The statistical models we use are more complicated than the ones we learn in Stat 155, but one way to frame an idea of what we do is using logistic regression, which we’ll get to shortly. Logistic regression is one way to fit statistical models to data with binary outcomes. Death is (obviously) a binary outcome (did you die during this time period, yes or no). We then fit a model that looks something like this:
\[ \text{logit}(E[Death \mid Stuff]) = \beta_0 + \beta_1 \text{State} + \beta_2 \text{Time Period} + \beta \text{Other Stuff} \] Since we are only interested in fitted values, or our outcome, we can include almost whatever we want in “Other Stuff”!
With your groups, discuss the following:
- Is your research question predictive, or inferential? Inferential questions seek to understand the relationships between variables.
- If your question were predictive, who would be interested/invested in the results from your project? How could the results from your project be used in practice?
- Are there any variables that are not available to you in your data that you would include in your predictive model if you could? Why or why not?
Step 3: Causal Research Questions
Causal research questions are ultimately what most inferential statistics is interested in, regardless of whether or not we end up being able to make causal conclusions. From the videos for today, you learned about different types of variables, and whether or not they should be included or excluded from a model, depending on your causal research question.
With your groups, make a causal diagram (DAG) on the whiteboard for your research question. Consider including all variables you wish you had access to, even if they aren’t available in your data (this will help you later when talking about limitations of your analysis in your final paper), but certainly include relevant variables that are available in your data.
For each variable in your DAG that is available in your dataset, determine whether it should be included or excluded from your model. Use this to update your descriptive model statement from Step 2.
Model statement for a causal question here
Now look back at your DAG, and note if any of the variables that are not available in your data are potential confounders. If so, record them here (this means you likely won’t be able to draw causal conclusions):
List of “unmeasured” confounding variables here
Step 4: Reflection
Today was all about iterating on a research question, and using those questions to guide the way we explore data and fit statistical models. How confident do you feel in distinguishing between descriptive, predictive, and causal research questions? How confident do you feel in knowing which components of a model matter more or less, in each specific case? What might help you feel more confident?

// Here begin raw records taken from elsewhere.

Si3O4 (space group P21/c, monoclinic) was studied in rVV10 (remark: without LO-TO splitting), where its highest Γ-point phonon frequency equals 852 cm⁻¹. Within evGW0@r2SCAN, Ag2InGaTeSe3 (space group P1, triclinic) is found to have a theoretical energy gap of 1.03 eV. CsKZnSiTe4 (space group I222, orthorhombic) was studied in PET-OMat-S+D3(BJ) (machine-learned potential), where its bulk modulus B equals 22 GPa. YAg3Ge (space group P4mm) was studied in HSE06 hybrid DFT, where its density of electronic states g(E) within roughly 0.2 eV on either side of the Fermi level equals 0.402 states/eV per atom. Within r2SCAN+SOC, ScPtPd2 (space group P4/mmm, tetragonal) (at a pressure of 10 GPa) is found to have a volume of 14.9 Å³ per atom. Within PET-MAD-S 1.6 (machine-learned potential), Sc3AuZn3Si2 (space group P-62m) is found to have a volume of 16.9 Å³ per atom. Sr2Na2AsPO8 (space group Amm2) was studied in AM05 (remark: doubtful: it includes the strain energy of another functional's geometry), where its formation energy per atom equals -2.28 eV per atom. Within GGA-PBEsol, full-Heusler Sr2AuBi (remark: without LO-TO splitting) is found to have a highest Γ-point phonon frequency of 118 cm⁻¹. Ti3S5Se (space group Cm, monoclinic) (fixed Ge3S5Se cell) was studied in HISS+SOC, where its theoretical minimum direct band gap equals 0.948 eV. NbGaN2 (space group P3m1) was studied in PET-MAD-S 1.6 (machine-learned potential), where its elastic stiffness coefficient c44 equals 60.27 GPa, its ν_VRH equals 0.327, its v_L (polycrystal) equals 7.108 km/s, its S-wave velocity of the polycrystalline material equals 3.604 km/s and its Debye temperature from elastic constants equals 521.2 K. ZrTi (space group P-3m1) (2 + 2 superlattice) was studied in GGA-PBEsol, where its volume equals 19.6 Å³ per atom. Sr2HFCl2 (space group P-4m2, tetragonal) was studied in TPSS, where its volume equals 19.8 Å³ per atom.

First-principles data

LDA run on GaRu3 (#51) finished: magnetization M = 0.00 μ_B/atom
r2SCAN run on Pd3Ni2Fe (#65) finished: magnetization M = 1.01 μ_B/atom
r2SCAN run on MoScMgNaO6 (#5) finished: magnetization M = 0.00 μ_B/atom
r2SCAN+D4 run on Sb4Te7 (R-3m) finished: magnetization M = 0.00 μ_B/atom
r2SCAN run on Co3Th (#63) finished: magnetization M = 0.00 μ_B/atom
r2SCAN run on SnBa2S4 (#14) finished: magnetization M = 0.00 μ_B/atom
r2SCAN+rVV10 run on ScNa3Cl6 (#148) finished: magnetization M = 0.00 μ_B/atom
r2SCAN run on LaAu2Cd9 (I41/amd) finished: magnetization M = 0.00 μ_B/atom
HSE06 run on SrTa2O6 (P-31m) finished: magnetization M = 0.00 μ_B/atom
r2SCAN+rVV10 run on Li2CdSe2 (Pmn21) finished: magnetization M = 0.00 μ_B/atom
r2SCAN0 run on CuCa16Ba7Br48 (#8) (remark: the magnetic order is undecided) finished: magnetization M = 0.01 μ_B/atom
HSE06 run on AcBiAl2O6 (Pmc21) finished: magnetization M = 0.00 μ_B/atom
r2SCAN+rVV10 run on Be2AsBr (#33) finished: magnetization M = 0.00 μ_B/atom
r2SCAN run on NaCs2 (#136) finished: magnetization M = 0.01 μ_B/atom
r2SCAN run on HfGe2 (Immm) finished: magnetization M = 0.00 μ_B/atom
r2SCAN run on lanthanum oxycyanamide (#64) finished: magnetization M = 0.00 μ_B/atom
SiCl4 adsorbed on Si(111)-(1×1)-Cl with monolayer Cl termination of the top Si atoms, coverage 0.87 per nm², intact
functional: r2SCAN+rVV10
closest-contact distance between adsorbate Cl and surface Cl atoms not bonded to each other: 3.67 Å
largest Si-Cl bond length change upon adsorption: 0.001 Å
DFT results

Calculations on Ba2IrO4 (space group I4/mmm) (-1.5% uniaxial strain along [110]) with optB88-vdW yield a density of electronic states g(E) within roughly 0.2 eV on either side of the Fermi level of 0.554 states/eV per atom, an elastic strain energy of 1.863 meV atom⁻¹ and a uniaxial stress (+ tensile, − compressive) of -2.724 GPa. Calculations on tetragonal CdZnSe2 (space group I-42d) with MS2 (remark: doubtful: it includes the strain energy of another functional's geometry) yield an E_f of -0.61 eV atom⁻¹. With PET-OMat-S (machine-learned potential), we obtain for stannite Ag2ZnGeS4 an elastic constant C44 of 29.76 GPa, a Poisson's ratio (Hill) of 0.337, a longitudinal sound speed in the polycrystalline material of 4.410 km/s, a polycrystalline transverse sound velocity of 2.188 km/s and a Debye temperature ΘD from the average sound velocity of 260.8 K. Calculations on trigonal TaMoSe2Te2 (space group P3m1) (biaxially strained by +0.8% in the (0001) plane) with rVV10 yield a density of electronic states g(E) within roughly 0.2 eV on either side of the Fermi level of 0.534 states/eV per atom, an elastic strain energy of 1.493 meV atom⁻¹ and a ⟨σ∥⟩ (tension positive) of 1.206 GPa. Calculations on Al3GaN2AsP (space group Cm) with N12 yield an E_f of -0.42 eV atom⁻¹. With r2SCAN, we obtain for monoclinic Nb3W2Mo (space group P2/m) (remark: without LO-TO splitting) a highest phonon wavenumber at q = 0 (without LO–TO splitting) of 244 cm-1. Calculations on rhombohedral Hg2Zn3Se4Te (space group R3m) (biaxially strained by -1% in the (0001) plane) with r2SCAN (remark: without LO-TO splitting) yield a highest phonon wavenumber at q = 0 (without LO–TO splitting) of 232 cm-1. Calculations on MoSi4C5 (space group P3m1) with PBEsol yield a density of electronic states g(E) within roughly 0.2 eV on either side of the Fermi level of 0.170 states/eV per atom, a Hill shear modulus of 127.8 GPa, an isotropic Young's modulus in the Voigt–Reuss–Hill (VRH) scheme of 321.8 GPa, an elastic constant C11 of 431.7 GPa, an elastic constant C12 of 125.9 GPa and an elastic constant C13 of 100.1 GPa. Calculations on Sc2PBi (space group P63/mmc) (+1.5% biaxial strain in the (11-20) plane) with r2SCAN+SOC yield a computed bandgap of 0.00 eV. Calculations on hexagonal SbSeCl (space group P63mc) with LDA yield an E_f of -0.60 eV atom⁻¹. With PBEsol, we obtain for tetragonal GaAl4As4Sb (space group I-4m2) a bulk modulus K of 67 GPa. Calculations on cubic CsCu (space group Pm-3m) with SCAN yield an average volume per atom of 39.0 Å3/atom. With r2SCAN+SOC, we obtain for SrCa2Au3 (space group P4/mmm) (on the lattice of SrCa2Zn3) a density of electronic states g(E) within roughly 0.2 eV on either side of the Fermi level of 0.645 states/eV per atom. Calculations on cubic HfFe5 (space group F-43m) (pressure: 5 GPa) with HISS yield a density of electronic states g(E) within roughly 0.2 eV on either side of the Fermi level of 0.166 states/eV per atom, a near-EF spin polarization of 35.38 % and a max. atomic spin moment ms of 3.176 μB. Calculations on Na2BrCl (space group Cmmm) with AM05 (remark: without LO-TO splitting) yield a highest phonon wavenumber at q = 0 (without LO–TO splitting) of 197 cm-1. With HSEsol, we obtain for CsBaCO3F (space group P-6m2) a computed minimum direct band gap of 5.810 eV.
Calculated properties

[MACE-MPA-0+D3(BJ) (machine-learned potential)] orthorhombic AuAgS in No. 63: volume per atom = 19.7 Å³ per atom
- YZnAsO (R3̄m): r2SCAN meta-GGA nearest-neighbour bond length d(Y–O) 2.22 Å, nearest-neighbour bond length d(Zn–As) 2.43 Å
- HfCu₄Zn₈ intermetallic (I4/mmm): r2SCAN meta-GGA distance between nearest copper atoms 2.43 Å, nearest-neighbour bond length d(Cu–Zn) 2.47 Å, nearest-neighbour bond length d(Hf–Zn) 2.94 Å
DFT results

Compound	Symmetry	Method	net spin moment [μ_B/atom]	observed
Co2TiSi	Fm-3m	r2SCANh	0.5	saturation moment per atom = 0.49 μB (L2_1)
B19 TiPt	Pmma	optB88-vdW	0.0	-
{"formula": "Si (110) on AgSbF6 (110)", "xc": "r2SCAN+rVV10", "interface separation energy [J m⁻²]": 1.29, "shortest film–substrate distance [angstrom]": 1.64, "dipole potential step across the interface [eV]": -1.52}
{"formula": "IrO2 (100) on tetragonal ZrO2 (100)", "xc": "r2SCAN+rVV10", "remark": "this method failed a lab check: work of separation", "interface separation energy [J m⁻²]": 2.16}
{"formula": "Pm-3m SrTiO3(110) on Pbam Pb3O4(100)", "xc": "r2SCAN+rVV10", "interface separation energy [J m⁻²]": 1.12, "shortest film–substrate distance [angstrom]": 1.97, "dipole potential step across the interface [eV]": -0.10}
{"formula": "hexagonal NbN (10-10) on Ta2N (11-2-1)", "xc": "r2SCAN+rVV10", "interface separation energy [J m⁻²]": 4.17, "shortest film–substrate distance [angstrom]": 2.01, "contact potential difference Φ(NbN) − Φ(Ta2N) [eV]": 1.14}
{"formula": "AlAs (110) on CdP2 (100)", "xc": "r2SCAN+rVV10", "interface separation energy [J m⁻²]": 0.49, "shortest film–substrate distance [angstrom]": 2.43, "dipole potential step across the interface [eV]": 0.47}
{"formula": "Fm-3m ZrN(100) on P4/mcc NbTe4(110)", "xc": "r2SCAN+rVV10", "interface separation energy [J m⁻²]": 1.02, "shortest film–substrate distance [angstrom]": 2.66, "contact potential difference Φ(ZrN) − Φ(NbTe4) [eV]": -1.79}
{"formula": "Hf5Al3N (10-10) on V3Si (110)", "xc": "r2SCAN+rVV10", "interface separation energy [J m⁻²]": 4.12, "shortest film–substrate distance [angstrom]": 2.49, "contact potential difference Φ(Hf5Al3N) − Φ(V3Si) [eV]": 0.83}
{"formula": "Cmcm CrB(010) on Fm-3m TiN(100)", "xc": "r2SCAN+rVV10", "interface separation energy [J m⁻²]": 5.64, "shortest film–substrate distance [angstrom]": 1.95, "contact potential difference Φ(CrB) − Φ(TiN) [eV]": 1.25}
{"formula": "I41/amd Sn(110) on R-3m GaGeTe(0001)", "xc": "r2SCAN+rVV10", "remark": "this method failed a lab check: work of separation", "interface separation energy [J m⁻²]": 0.29}
{"formula": "Se (10-10) on LiZnN (110)", "xc": "r2SCAN+rVV10", "interface separation energy [J m⁻²]": 0.77, "shortest film–substrate distance [angstrom]": 1.84, "dipole potential step across the interface [eV]": 0.20}
{"formula": "CaGa2As2 (10-14) on YOF (0001)", "xc": "r2SCAN+rVV10", "interface separation energy [J m⁻²]": 0.48, "shortest film–substrate distance [angstrom]": 2.35, "dipole potential step across the interface [eV]": 0.60}
{"formula": "Pt (111)/LaGaO3 (120) (orthorhombic perovskite structure) stack", "xc": "r2SCAN+rVV10", "remark": "this method failed a lab check: a work of adhesion's change between two substrates", "work of interfacial separation per unit area [J m⁻²]": 1.43, "adhesion work (no more than twice the surface energy of the metal) [J m⁻²]": 1.43, "Young–Dupré contact angle [°]": 109}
Calculated properties

## C4MnNO5 in C2/c, #15
r²SCAN+rVV10 results
formation energy: -0.63 eV per atom

## Ge5H4O12 in P-1, #2
r²SCAN+rVV10 results
volume: 8.3 Å³ per atom

## Bi4KNb8Ta14 in P4/mmm, #123
DFT (r2SCAN) results
volume: 21.4 Å³ per atom

## As2MgSn in P-4m2, #115
r²SCANh results
volume: 27.3 Å³ per atom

Simulation summary

crystal & symmetry & theory & result & expt. \\
\hline
Hf2Ti3Ni2Os3 & Cmcm & r2SCAN & ΔEf -0.6 eV per atom & - \\
GdMg2Pd & Cmcm & PBE & ΔEf -0.5 eV per atom & - \\
TlBi2O4Br & Pba2 & r2SCAN+rVV10 & ΔEf -1.0 eV per atom & - \\
Rb2RuCl4F2 & C2/m & r2SCAN+rVV10 & computed direct band gap 0.81 eV & - \\
La3Sn2Si & Cmcm & r2SCAN & V/N 30 Å3/atom & - \\
Ra3BiO3Br3 & Pnma & r2SCAN+rVV10 & V/N 29 Å3/atom & - \\
Rh2Pd3In6 & P4/mmm & PBE & net magnetization 0.0 μB per atom & - \\
GeO2 & Cmc2_1 & r2SCAN & V/N 21 Å3/atom & GeO2 (P42/mnm): volume 9.26 Å³/atom (diffraction) \\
First-principles data

With r2SCAN, we obtain for N substituting for C (next to 4 Si) in WSiC2 (P3m1, #156) (site fraction 1/16) an electronic density of states near the Fermi level (within about 0.4 eV) of 0.331 states/eV per atom.
With WC, we obtain for a (110)-oriented MoGeSi surface (I4mm, #107) (t_film = 6.9 Å) (remark: doubtful: it includes the strain energy of another functional's geometry) a γ_surf of 2.10 J m⁻².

crystal; space group; system; method; remark; result; experiment
NiPtCoFe; Pmmm, no. 47; copper on the cobalt site (CuCo), 25% Cu doping; DFT (PBEsol); -; "density of states within about 0.4 eV of the Fermi level 0.815 states/eV per atom; spin polarisation near the Fermi level -41.84 %; net spin moment of the cell 20.68 μB; largest spin moment on one atom 2.882 μB"; -
In2AsSb; Pmn21; (100) surface, 6.8 Å film; rev-vdW-DF2; -; electron affinity 4.51 eV; -
TaSiC2; R3m; -; r2SCAN meta-GGA; -; "density of states within about 0.2 eV of the Fermi level 0.363 states/eV per atom; mean Fermi velocity 3.774 10⁵ m/s"; -
ordered Zr0.5Ti0.5Se1.5Te0.5; Pm, no. 6; two-dimensional crystal, number of layers: 5; r2SCAN+D3(BJ); doubtful: differences from other cells or methods may come from unequal k-meshes, smearings or other settings; density of states within about 0.2 eV of the Fermi level 0.165 states/eV per atom; -
RuTiO4(100) slab; Cmmm, no. 65; d_slab = 9.7 Å; DFT (PBEsol); -; surface energy 1.17 J/m2; -
TiMoS3Te; P3m1, no. 156; -; PBE+D3(BJ); -; largest spin moment on one atom 0.202 μB; -
2H-LaBr2; P63/mmc; Sr substituting for La, 1 in 8; DFT (PBEsol); doubtful; density of states within about 0.4 eV of the Fermi level 0.826 states/eV per atom; -
NiGdSi; P4/nmm, no. 129; -; PET-OMat-S (machine-learned potential); -; "shear modulus (Hill average) 45.43 GPa; Young's modulus (Hill average) 116.0 GPa; elastic constant C11 155.3 GPa; elastic constant C12 29.33 GPa; elastic constant C13 72.20 GPa; elastic constant C33 121.8 GPa"; -
LuCuS2; P3m1; (11-20) surface, 5.7 Å film; DFT (PBEsol); -; surface energy 0.86 J/m2; -
ordered Ga0.5Al0.5Sb(11-20) slab; R3m, no. 160; d_slab = 8.6 Å; DFT-LDA; -; ionization energy 4.88 eV; -
NiPtW(010) slab; Imm2, no. 44; d_slab = 9.4 Å; PET-OMat-S (machine-learned potential); -; surface energy 2.86 J/m2; -
ZB GaAs; -; -; r2SCAN meta-GGA; -; volume 22.8 Å³/atom; volume 22.59 Å³/atom (diffraction)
Calculated properties

- ordered AlAs$_{0.25}$P$_{0.75}$ (space group P$\bar{4}$3m), neutral Al vacancy ($\mathrm{V_{Al}}$), pure-element reservoirs, 32-atom supercell: PET-OMat-S (machine-learned potential) energy of formation 4.94 eV
- ordered Hf$_{0.25}$Ti$_{0.75}$N (space group R$\bar{3}$m), neutral N vacancy ($\mathrm{V_{N}}$) (next to 6 Ti), pure-element reservoirs, 32-atom supercell: PET-OMAD-S (machine-learned potential) energy of formation 2.72 eV
- ordered Mo$_{0.5}$W$_{0.5}$S$_{2}$ (space group P$\bar{6}$m2), neutral S-on-Mo antisite ($\mathrm{S_{Mo}}$), pure-element reservoirs, 24-atom supercell: r²SCAN+D3(BJ) energy of formation 6.36 eV
- rock-salt TiN (space group Fm-3m), neutral H interstitial, 32-atom cell, Ti-rich: LAK (remark: doubtful: it includes the strain energy of another functional's geometry) energy of formation 2.58 eV
- Ru$_{2}$Pt (space group Immm), neutral Ru-on-Pt antisite ($\mathrm{Ru_{Pt}}$), 27-site supercell, μ_Ru at the Ru-rich limit: MACE-MPA-0 (machine-learned potential) energy of formation 0.23 eV
- ordered Pt$_{5}$Ga$_{0.5}$Al$_{0.5}$P (space group Pmmm), neutral P vacancy ($\mathrm{V_{P}}$), pure-element reservoirs, 28-atom supercell: DFT-PBEsol energy of formation 3.40 eV
- ordered Ge$_{0.4}$Si$_{0.6}$C (space group P3m1), neutral C-on-Ge antisite ($\mathrm{C_{Ge}}$) (site 1 of 2), pure-element reservoirs, 40-atom supercell: MACE-MPA-0 (machine-learned potential) energy of formation 2.60 eV
- HfGeO$_{4}$ (space group Cmmm), neutral Ge vacancy ($\mathrm{V_{Ge}}$), pure-element reservoirs, 24-atom supercell: DFT-PBE energy of formation 10.14 eV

Response: Put your response here.
Render your work
- Click the “Render” button in the menu bar for this pane (blue arrow pointing right). This will create an HTML file containing all of the directions, code, and responses from this activity. A preview of the HTML will appear in the browser.
- Scroll through and inspect the document to check that your work translated to the HTML format correctly.
- Close the browser tab.
- Go to the “Background Jobs” pane in RStudio and click the Stop button to end the rendering process.
- Navigate to your “Activities” subfolder within your “STAT155” folder and locate the HTML file. You can open it again in your browser to double check.